Hello~ this blog is still not forgotten!

WOW! we are reaching the end of 2010! the last time i blogged was 31 May.

Crazy fast, this year... anyway every year just feels faster and faster!

how come I'm still the same old me? I was thinking about the achievement I had this year... then I thought there seems to be nothing worth mentioning.

I dream of huge radical changes! but that's just a dream if there's no actions to follow on..

ONE BIG answer i must have is....

WHAT DO I WANT TO DO?

There's no point thinking about what I DON'T want because there's just going no way as well.

Been in engineering and I feel this is not me.

It has been a mistake since.....eh... uni? jc?

but it's okay, at that point of time of my late teens, that's the best decision I could make!

Can I get pass everyday like that? Going to work, hopes the day end soon and get home and feeling what am I doing or what have i accomplished and go to bed.

kinda sad, and that's definitely NOT what i wanted with my life!

人生短短几十年。。。what am I going to leave behind and what will I be able to create?

I'm still searching for the answer.

But I believe.... that I will feel passion in life again.

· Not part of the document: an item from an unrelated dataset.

Simulation summary

| Crystal | System | Method | Remark | C_Q (e²qQ/h) of ¹¹⁵In [MHz] | Asymmetry η<sub>Q</sub> of the quadrupole coupling tensor |
|---|---|---|---|---|---|
| InGaZnO<sub>4</sub> (amorphous, quench rate = 270 K/ps) | In atom (with a share of the trapped electrons; neighbours O at 2.10, 2.24, 2.26 and 2.38 Å; nearest metal In at 2.95 Å; 2.73 Å from the defect) at an O vacancy holding one H (charge -1; as H on metal; the missing O was bonded to 2 In and 1 Ga; nearest metals Ga at 1.6 Å, In at 2.1 Å, In at 2.7 Å, Ga at 3.5 Å and Ga at 3.6 Å) | HSE06 on r²SCAN geometries | such values missed their lab check, which had only other elements; a learned potential made the glass; it may ionize in a larger cell; metals trap two of the electrons, and in HSE06 such forms are almost never as stable as charge +1 | -196 | 0.54 |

mum has a different idea, in her opinion, everything is good, be happy that there's a job and there are ppl around me who are willing to lend a helping hand when I'm in need.. I should be contented with my life.

Seriously, I understand how she has this mentality... and I agree that it's not a bad life.

But something is missing!

parents are looking at your life with thru their life experiences of what they lack while they were younger...

BUT this is my life. My life is not to fulfill your ideal..

of cos, I do take my parents' words for serious consideration~ I'm still quite a good daughter okay..

okay, I shall continue to seek! and I will find it, god will help me find it.

for now, i shall go to bed and reeessst and get well for the Bully Gang Count down party!!

I got 2 days of MC for my bad throat... :S

FAREWELL 2010.

一寸光阴,一寸金,
寸金难买寸光阴。

we all learnt this in pri sch chinese class right? i forgot the rest of the verse!
Point is, once time is gone, it's gone.